Our GAAP operating cash flows provided approximately $28.6 million in the first quarter of 2013, management operating cash provided approximately $115.4 million inflows. Our first quarter of 2012 cash flows were use of $38.2 million in GAAP operating cash flows and $15.2 million in management operating cash inflows.
In addition to the $115.4 million of management operating cash we generated during the first quarter of 2013, we increased our overall financing debt by $75.3 million as we paid down the balance of our revolving credit facility with the funds generated from the Notes offering and an increase in the term note. We also purchased $17.9 million in treasury shares during the first quarter of 2013.
Management Operating Cash
The table below reconciles net cash provided by operating activities to change in management operating cash:
Net change in deposits and interest-bearing money market deposits
Change in management operating cash
WEX Bank utilizes certificates of deposit, money market deposits, Negotiable Order of Withdrawal (NOW) deposits and borrowed federal funds to finance our accounts receivable. WEX Bank issued certificates of deposit in various maturities ranging between four weeks and two years and with fixed interest rates ranging from 0.16 percent to 1.05 percent as of March 31, 2013. As of March 31, 2013, we had approximately $370.4 million of certificates of deposit deposits outstanding, compared to $593.1 million of certificates of deposits outstanding as of March 31, 2012. Certificates of deposits are subject to regulatory capital requirements.
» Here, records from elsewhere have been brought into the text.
Relaxed structures: Hf2GeSiO8

In Hf2GeSiO8, every Hf atom was replaced by Ti, Zr or Sn. Each began in the structure of Hf2GeSiO8, and the atoms and the lattice relaxed within its symmetry.

Ti2GeSiO8 (I-4), held on the lattice of Hf2GeSiO8, relaxed in r2SCAN (VASP):
{"group": "I-4", "cell": {"a": 4.78, "c": 10.449}, "sites": [["Ge", "2a", 0, 0, 0], ["O", "8g", 0.1846, 0.7141, 0.0765], ["O", "8g", 0.1867, 0.2483, 0.6762], ["Si", "2d", 0, 0.5, 0.75], ["Ti", "2b", 0, 0, 0.5], ["Ti", "2c", 0, 0.5, 0.25]]}

Ti2GeSiO8 (I-4), held on the lattice of Hf2GeSiO8, relaxed in PBEsol (VASP):
{"group": "I-4", "cell": {"a": 4.779, "c": 10.405}, "sites": [["Ge", "2a", 0, 0, 0], ["O", "8g", 0.1859, 0.7134, 0.0776], ["O", "8g", 0.1882, 0.247, 0.6752], ["Si", "2d", 0, 0.5, 0.75], ["Ti", "2b", 0, 0, 0.5], ["Ti", "2c", 0, 0.5, 0.25]]}

O 4.942 0.635 10.481
O 8.284 8.383 10.607
O 0.297 13.479 10.604
O 4.998 15.264 10.604
O 3.258 20.335 10.582
O 9.878 6.091 10.814
O 7.058 5.652 10.928
Bi 4.964 5.955 10.921
Bi 0.013 9.615 10.956
O 6.631 20.084 11.117
O 9.885 20.863 11.121
O 2.911 6.207 11.234
Ba 3.453 13.027 11.17
O 4.723 3.888 11.341
Ba 3.367 21.806 15.337
O 6.619 6.845 15.449
O 9.873 7.532 15.413
Bi 4.952 14.803 15.432
O 2.824 14.962 15.54
Bi 0.007 18.451 15.522
O 4.719 12.756 15.705
Ba 1.498 5.111 15.888
Bi 6.539 8.948 16.149
Bi 3.346 8.836 16.216
Ba 1.733 12.494 16.201
O 4.881 19.858 16.199
O 1.317 19.983 16.229
O 8.423 19.972 16.275
O 4.8 4.89 16.569
Ba 3.379 17.724 16.639
O 8.065 0.793 16.769
O 0.102 9.958 16.787
Bi 4.989 2.834 16.915
O 6.554 10.886 16.867
Bi 9.808 21.467 16.865
O 5.285 15.842 17.14
O 2.905 3.065 17.238
O 1.776 0.291 17.344
O 5.008 8.111 17.338
O 3.377 10.605 17.271
O 0.169 17.447 17.251
Bi 9.875 7.973 17.425
Ba 8.048 15.727 17.432
O 2.061 7.772 17.512
O 6.892 3.333 17.609
O 7.81 8.31 17.699
Bi 4.94 12.015 17.665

As of March 31, 2013, we had approximately $123.5 million of interest-bearing money market deposits at a weighted average rate of 0.37 percent, compared to $102.6 million of interest-bearing money market deposits at March 31, 2012, at a weighted average rate of 0.58 percent. WEX Bank receives non-interest bearing NOW account deposits associated with the Higher One program. As of March 31, 2013, we had $514.4 million of non-interest bearing NOW account deposits and $17.3 million on non-interest bearing customer deposits outstanding. The Higher One program began during the second quarter of 2012. Deposits are subject to regulatory capital requirements.
We have approximately $140 million in federal funds lines of credit available with no outstanding balance as of March 31, 2013. As of March 31, 2012, WEX Bank had approximately $93 million available on our $140 million federal fund line of credit.
Liquidity
We continue to have appropriate access to short-term borrowing instruments to fund our accounts receivable. Our cash balance for the period increased by approximately $152.1 million, as deposits and borrowed federal funds increased approximately $86.9 million and our financing debt increased approximately $75.3 million. Our accounts receivable increased approximately $228.3 million and our accounts payable increased approximately $190.1 million, primarily due to increased fuel prices and volume increases. During the first quarter of 2013, we purchased approximately $17.9 million in treasury shares.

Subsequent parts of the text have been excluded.